This presentation is part of Preserving U.S. Military Heritage: WWII to the Cold War, Fredericksburg, Texas, June 4-6, 2019.
by Odile Madden
Early aviation design incorporated the most innovative plastics of the time, and examples of these technologies are represented in the Smithsonian National Air and Space Museum (NASM) collection. Particularly interesting is the co-evolution of transparent sheet plastics and the enclosure of cockpits in heavier-than-air aircraft of the 1920s through World War II. A novel, non-invasive study of goggles, helmets, and airplane canopies in Smithsonian collections was the first known large-scale technical survey of aviation plastics. It leveraged the world’s largest air and space collection as evidence of the materials and technologies used to create polymeric windows in the early-20th century.
The Wright brothers first flew at Kitty Hawk in an open architecture aircraft. By 1910, aircraft were streamlined and pilots were given some protection from the slipstream and elements by covering the aircraft’s skeletal frame with fabric, leaving the top open for the pilot’s head and shoulders. These early cockpits were located behind the engine, and the pilot was pelted with wind, rain, ice, oil, and the occasional bird that happened into the propeller. All threatened the pilot’s ability to see and maneuver the plane. Goggles and small windshields were a first defense, provided they did not fail. As flying became more common, ambitious pilots flew ever higher, faster, and year round, which brought the need to enclose cockpits and still see out of them. This period coincided with the development of shatterproof laminated safety glass and water-clear transparent plastic sheets that were lighter, more flexible, easier to shape, and less likely to shatter on impact. Aviation soon was a target market for these products.

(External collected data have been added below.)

Simulation summary

1. Sn₄Pt₄S₈Te₇Se in P3m1: PET-MAD-S 1.6 (machine-learned potential) (remark: doubtful: it includes the strain energy of another functional's geometry) formation enthalpy -0.29 eV per atom
2. (100) R-niobium pentoxide surface, 19.4 Å slab: PBE γ_surf 0.63 J m⁻²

{"formula": "fluorine adatom on free-standing single-layer 1T-HfS2", "xc": "r2SCAN+rVV10+SOC", "remark": "the same atoms are lower as another defect; such values missed their lab check", "trap level Et − Ev (+/−) [eV]": -0.03, "trap depth Ec − Et (+/−) [eV]": 1.59, "CTL (+1/-1) w.r.t. vacuum [eV]": -6.67}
Calculated properties

PBEsol predicts that BaGeAs2O8 (#12) ((001) biaxial strain, ε = -1%) has an atomic volume of 13.7 Å3/atom.
vdW-DF2 gives Hf3ZrV4Ge4 (#107) an atomic volume of 17.6 Å3/atom.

Task: estimate the r²SCAN+rVV10//rev-vdW-DF2 result for CH$_{3}$CH$_{2}$CH/γ-TiAl(110) (Al-terminated) (remark: the same calculation in rev-vdW-DF2 missed its lab check; the slab's lower magnetic state isn't used).
Answer: formation energy (against CH4(g) and H2(g)) 2.05 eV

DFT results

cubic AlRu (space group Pm3̄m), freestanding 1.9 nm (110) film, 9 layers of atoms, upper face decorated with ordered oxygen adatoms at an areal density of 7.9 nm⁻² by RPBE on rescaled r²SCAN geometries (remark: not checked against measurements) → adsorption energy per O atom (against ½ O2, negative if bound, without zero-point energy) -2.81 eV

Because the evolution of transparent window materials and plastic occurred on a similar trajectory, early aircraft – the production history of which is well known – are an opportunity to study developments in early transparent plastics. Written documentation of plastic products available at that time tends to come from manufacturers’ R&D reports, marketing materials, and advertisements, all of which offer valuable insight into what was available but may not coincide with what was used. The Smithsonian Museum Conservation Institute (MCI) and NASM teamed up to evaluate the potential of Raman spectroscopy to characterize the plastics that actually were used. Using these tools and X-ray fluorescence spectrometry we constructed a timeline for the development of aviator eyewear and aircraft window materials through World War II.
This research was funded by the National Park Service and the National Center for Preservation Technology and Training (Grant #MT-2210-10-NC-10).
Odile Madden is Senior Scientist of the Getty Conservation Institute’s Modern and Contemporary Art Research Initiative, which aims to improve understanding and conservation of new material technologies used in nineteenth- through twenty-first-century cultural heritage. Prior to joining the GCI in 2017, she was Research Scientist at the Smithsonian’s Museum Conservation Institute, where she studied the technological evolution of early synthetic plastics to improve their preservation. She holds a PhD in Materials Science and Engineering from the University of Arizona and a MA in History of Art and Archaeology and Advanced Certificate in the Conservation from New York University.